I hadn't heard of nimbo, maybe I can read how they're doing it since it's open sources. Does anyone have any idea how they're saving state so fast (NVME SSD disk?)
It uses a mounted EBS(Elastic Block Store) so all the checkpoints, data etc. is already in the persistence storage. This is simply be re-attached to the next spot/onDemand instance after interruption.
Edit: Also no GPU support AFAIK but https://github.com/twosigma/fastfreeze looks really nice, turnkey. I wonder if I write to a fast persistent disk if I can get higher maximum ram than over the NW
(or, hacking on a checkpoint idea, have a daemon periodically 'checkpoint' other programs so even if it's too slow over 60 seconds, revert to the last checkpoint. Even an rsync like application where only send the changes)

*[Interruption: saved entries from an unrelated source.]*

First-principles data

Within MVS, Sr$_6$SiGeO$_2$ (Imm2) (at p = 0.5 GPa) is found to have a calculated E$_g$ (direct) of 0.676 eV.

Zn$_3$SSe$_2$ (P31m) was studied in DFT-PBEsol (remark: without LO-TO splitting), where its highest optical phonon frequency at Γ equals 305 cm⁻¹.

Within PET-OMAD-S (machine-learned potential), Ca4PBiBr2 (P2/m, #10) (remark: without LO-TO splitting) is found to have a highest optical phonon frequency at Γ of 250 cm⁻¹.

Within PET-OMAD-S (machine-learned potential), Au$_6$Sb$_3$TeSe$_2$ (Cm) is found to have a shear modulus (VRH average) of 19.99 GPa, a Young's modulus E in the Hill approximation of 55.65 GPa, a highest zone-center phonon frequency of the computed cell of 159.3 cm⁻¹, a mixing energy relative to Au$_2$SbTe and Au$_2$SbSe in the R3m structure of 4.889 meV atom⁻¹, a ν$_H$ of 0.392 and an isotropic aggregate V$_P$ of 3.126 km/s.

CsKNb$_2$O$_6$ (R3m) was studied in DFT-PBEsol (remark: without LO-TO splitting), where its highest optical phonon frequency at Γ equals 842 cm⁻¹.

Within DFT-PBEsol, FrNa$_2$I$_2$Br (Cm) is found to have a frequency of the lowest Γ-point optical mode (negative values denote imaginary frequencies) of 23.28 cm⁻¹, a ⟨ε$_∞$⟩ of 3.282 and a zero-frequency electronic refractive index (directional average) of 1.812.

Within DFT-r2SCAN, L21 TaCo$_2$Ga is found to have a DOS near E$_F$ (about ±0.2 eV) of 0.195 states/eV per atom, an avg. Fermi velocity v$_F$ of 5.043 10⁵ m/s, a spin polarization ratio near the Fermi energy of 99.59 % and a largest atomic spin magnetic moment of 1.152 μ_B.

MgTlCl$_3$ (Pm$\bar{3}$m) was studied in DFT-HSE06, where its V/N equals 24.9 Å³ per atom.

H$_3$BOF$_4$ (P$\bar{1}$) (at p = 1.5 GPa) was studied in rVV10, where its V/N equals 8.5 Å³ per atom. Measurements on H3BOF4 (P-1) at ambient pressure find a volume of 9.84 Å³/atom (diffraction).

TaNbSi$_3$C$_5$ (P3m1) (at p = 1.5 GPa) was studied in DFT (LDA) (remark: doubtful: the average over energy may be far from the value at the Fermi level itself, and can even change the other way), where its DOS near E$_F$ (about ±0.2 eV) equals 0.354 states/eV per atom.

Within DFT-HSE06, Zr$_2$MgAl (Pmmm) (remark: doubtful: it includes the strain energy of another functional's geometry) is found to have a formation energy of -0.21 eV atom⁻¹.

Within DFT-r2SCAN, Sc$_2$SnO$_2$ (I4/mmm) is found to have a V/N of 17.1 Å³ per atom.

DFT results

(10-11)-oriented BaSnN2 surface (#166) by DFT-r2SCAN → surface energy σ 0.40 J/m2
(130)-oriented SrSc2O4 surface (#63) by DFT-r2SCAN → valence band maximum below the vacuum level 4.66 eV
Ca3Cd(O2)4 (P2) by DFT-HSE06 → computed bandgap 4.38 eV
SrLu2O4 (Cmcm) by DFT-r2SCAN → formation energy -3.60 eV atom⁻¹
Li2MgPtTi2O8 (#96) by DFT-r2SCAN → elastic shear modulus 61 GPa, Young's modulus E 155 GPa
Ni2V4MoO15 (C2/m) by r²SCAN+U+rVV10 → formation energy -2.03 eV atom⁻¹
CaGeO3 perovskite (#62) by DFT-r2SCAN → mass density 5.15 g cm⁻³, decomposition energy ΔEd (compound minus competing phases) 65 meV atom⁻¹, E_coh per atom 5.37 eV atom⁻¹; vs observed: density 5.17 g/cm³ (perovskite)
Cu2AlBTe4 (#82) by DD-RSH-CAM with spin-orbit coupling → computed energy by which the lowest direct gap exceeds the band gap with the DD-RSH-CAM functional 0.25 eV
(10-10)-oriented Co2OsAl3 surface (#164) by DFT-r2SCAN → WF 4.42 eV
Sc12Co4IrSn (#71) by DFT-r2SCAN → mass density 5.14 g cm⁻³, decomposition energy ΔEd (compound minus competing phases) 2 meV atom⁻¹, E_coh per atom 4.72 eV atom⁻¹, density of states at the Fermi energy 0.55 per eV per atom
MgZnGa2Al2Te2Se6 (#35) by r²SCAN+rVV10 → formation energy -0.84 eV atom⁻¹
Ni5O8 (#166), V(Ni)× defect, Ni-rich limit by r²SCAN+U → formation energy 4.91 eV
Be2SnGe2As2Te (#115), V(Ge)× defect by r²SCAN+rVV10 → M_tot(with vacancy) − M_tot(pristine) 0.00 Bohr magnetons
V2Si4O13 (C2) by r²SCANh → net magnetization 0.00 μB/atom
LiHf2ZrS6 (P-31m) by DFT-r2SCAN → mass density 5.01 g cm⁻³, decomposition energy ΔEd (compound minus competing phases) 16 meV atom⁻¹, E_coh per atom 5.56 eV atom⁻¹, density of states at the Fermi energy 0.32 per eV per atom
Li3Ti3V5Co8Ge8 (R3m), (10-11) surface, no spin by DFT-r2SCAN → surface energy σ 1.98 J/m2
CoGaSn (#166) by DFT-r2SCAN → mass density 8.06 g cm⁻³, E_coh per atom 3.59 eV atom⁻¹, density of states at the Fermi energy 0.66 per eV per atom
Sc2TiO5 (#1) by DFT-r2SCAN → ε(0) 16.9
CsCuHfSe3 (Cmcm) by r²SCAN+rVV10 → formation energy -1.32 eV atom⁻¹
(001)-oriented NaBa7MnMo7O32 surface (#81) by HSE06, as a correction to r²SCAN+rVV10 (remark: from the mean of two faces 0.4 eV apart) → ionisation energy calculated with HSE06 8.11 eV, EA (HSE06, most stable surface) 5.54 eV
CdS2O6F2 (P-3) by r²SCAN+D4 → mean atomic volume 14.5 Å3/atom
Ba2Nb2O5N (#63) by DFT-r2SCAN → elastic shear modulus 72 GPa, Young's modulus E 184 GPa
GaN (#136) by DFT-r2SCAN → mean atomic volume 11.9 Å3/atom; vs observed: GaN (P63mc): volume 11.52 Å³/atom (diffraction)
WTe2 (#160) by r²SCAN+rVV10 → mass density 9.34 g cm⁻³, decomposition energy ΔEd (compound minus competing phases) 37 meV atom⁻¹, E_coh per atom 4.51 eV atom⁻¹; vs observed: WTe2 (Pmn21): density 9.43 g/cm³
K2HgB3CN2 (#5) by r²SCAN+rVV10 → mass density 3.36 g cm⁻³, decomposition energy ΔEd (compound minus competing phases) 54 meV atom⁻¹, E_coh per atom 5.03 eV atom⁻¹, density of states at the Fermi energy 0.29 per eV per atom
RbY3Te8 (#14) by r²SCAN+rVV10 → computed bandgap 0.41 eV
(011)-oriented BaVO3 surface (#1) by r²SCAN+U → Ead of NH3 on a metal(loid) cation -1.09 eV
RbSr3Nb8O16 (#11) by DFT-r2SCAN → formation energy -2.81 eV atom⁻¹
Ca5Pd2Au (#140) by DFT-r2SCAN → mass density 4.76 g cm⁻³, decomposition energy ΔEd (compound minus competing phases) -4 meV atom⁻¹, E_coh per atom 3.39 eV atom⁻¹, density of states at the Fermi energy 0.62 per eV per atom
(210)-oriented Ta3Ru8Al3Sn2 surface (#221) by r²SCAN+rVV10 → surface energy σ 3.04 J/m2
Ca3MgSi4O12 (#206) by DFT-r2SCAN → mass density 3.59 g cm⁻³, decomposition energy ΔEd (compound minus competing phases) 66 meV atom⁻¹, E_coh per atom 6.21 eV atom⁻¹
(001)-oriented Rb4Y2CdHfO8 surface (#64) by band alignment in G0W0 (on r²SCAN's bands) → E_vac − E_VBM (G0W0, lowest-energy surface) 2.33 eV, depth of the G0W0 quasiparticle conduction band edge below the vacuum level -2.67 eV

Computed values

Calculations on an In atom (bonded to 5 O; 3.63 Å from the defect) at an O vacancy holding one H (charge -1; as H on metal; the missing O was bonded to 3 In; nearest metals In at 2.0 Å, In at 2.6 Å, In at 2.9 Å, Zn at 3.1 Å and In at 3.6 Å) in amorphous InGaZnO4 of low density (4.75 g/cm³) with HSE06 on r2SCAN geometries (remark: such values missed their lab check, which had only other elements; a learned potential made the glass; metals trap two of the electrons, and in HSE06 such forms are almost never as stable as charge +1) yield a C_Q(¹¹⁵In) of 361 MHz.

cubic spinel zinc gallium oxide
functional: PBEsol
ΔHf: -1.86 eV/atom

K3V5O14 (space group P31m)
functional: r2SCANh
ΔHf: -2.55 eV/atom

tetragonal Co₂₄Pt₅ (space group I4/m, tetragonal)
functional: r²SCAN
ΔHf: -0.03 eV/atom

trigonal BaSnTeO₆ (space group P312, trigonal)
functional: HSE06+D3
ΔHf: -1.90 eV/atom

chalcopyrite copper thiogallate
functional: r²SCAN
ΔHf: -0.71 eV/atom

orthorhombic Sc₅As₄S (space group Immm, orthorhombic)
functional: r²SCAN
ΔHf: -1.72 eV/atom

CaLu2Co9 (space group R-3m)
functional: r²SCAN
ΔHf: -0.07 eV/atom

monoclinic NaCrO(AsO₄) (space group C2/c, monoclinic)
functional: r2SCAN+U
ΔHf: -1.88 eV/atom

orthorhombic silicon(IV) selenide
functional: r2SCAN+rVV10
ΔHf: -0.49 eV/atom
measured: formation enthalpy = -180 kJ/mol (298 K, thermochemical tables)

cubic Ca₆VO₈ (space group Fm3̄m, cubic)
functional: r2SCAN+U
ΔHf: -3.15 eV/atom

chalcopyrite silver indium ditelluride
functional: r²SCAN
ΔHf: -0.38 eV/atom
measured: formation enthalpy = -115.1 kJ/mol (powder, 298 K, solid-state EMF at 420-489 K)

MgHgSeS (space group P3m1)
functional: r2SCAN+rVV10
ΔHf: -0.84 eV/atom

monoclinic SnW₂O₈ (space group P2/c, monoclinic)
functional: r²SCAN
ΔHf: -2.12 eV/atom

rhombohedral Fe₆ZnInN₂ (space group R3̄m, rhombohedral)
functional: r²SCAN
ΔHf: -0.01 eV/atom

orthorhombic ZrVAs (space group Pnma, orthorhombic)
functional: r²SCAN
ΔHf: -0.97 eV/atom

monoclinic AgInSeS (space group Cc, monoclinic)
functional: r2SCAN+rVV10
ΔHf: -0.53 eV/atom

monoclinic Mn₂CrO₄ (space group C2/c, monoclinic)
functional: r²SCAN
ΔHf: -2.22 eV/atom

ThSiO4 (space group P21/c)
functional: r²SCAN
ΔHf: -3.61 eV/atom
measured: formation enthalpy = -2111 kJ/mol (by oxide melt solution calorimetry)

rhombohedral Tb₂PtAl₆Si₄ (space group R3̄m, rhombohedral)
functional: r²SCAN
ΔHf: -0.59 eV/atom

orthorhombic Ag₂S₃ (space group Fdd2, orthorhombic)
functional: r²SCAN
ΔHf: 0.00 eV/atom

orthorhombic Ba₂Ni₃N₂ (space group Aea2, orthorhombic)
functional: r²SCAN
ΔHf: -0.49 eV/atom

Rb2TiSi3O9 (space group P63/m)
functional: r²SCAN
ΔHf: -2.97 eV/atom

orthorhombic CaAu₂Si (space group Cmcm, orthorhombic)
functional: r²SCAN
ΔHf: -0.59 eV/atom

La4IrO7 (space group C2/m)
functional: r²SCAN
ΔHf: -3.15 eV/atom

CdInSbTe (space group R3m)
functional: HSE06+D3
ΔHf: -0.28 eV/atom

orthorhombic Zn₂VN₃ (space group Cmc2₁, orthorhombic), non-spin-polarized
functional: HSE06
ΔHf: -0.49 eV/atom

orthorhombic V₄BC₂ (space group Cmcm, orthorhombic)
functional: r²SCAN
ΔHf: -0.65 eV/atom

tetragonal Bi₂OSe₂ (space group P4/nmm, tetragonal)
functional: HSE06+D3
ΔHf: -0.68 eV/atom

orthorhombic CaPtIn (space group Pnma, orthorhombic)
functional: r²SCAN
ΔHf: -0.94 eV/atom

monoclinic Na₃Zn₂SbO₆ (space group C2/m, monoclinic)
functional: HSE06
ΔHf: -1.63 eV/atom

cubic BeTe (beryllium telluride) (space group F4̄3m, cubic)
functional: r2SCAN+rVV10
ΔHf: -0.46 eV/atom

L12 LaPd₃
functional: r²SCAN
ΔHf: -0.82 eV/atom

Oh I didn't see much in Nimbo with a quick glance but reading more closely
> We immediately resume training after interruptions, using the last model checkpoint via persistent EBS volume.
Makes sense, just save checkpoints to disk. What I'm doing is more CPU bound and not straight ML so less easily check-pointed, sadly. Cool though, it's worth jumping through hoops for 70% reduction
I hadn't heard of nimbo, maybe I can read how they're doing it since it's open sources. Does anyone have any idea how they're saving state so fast (NVME SSD disk?)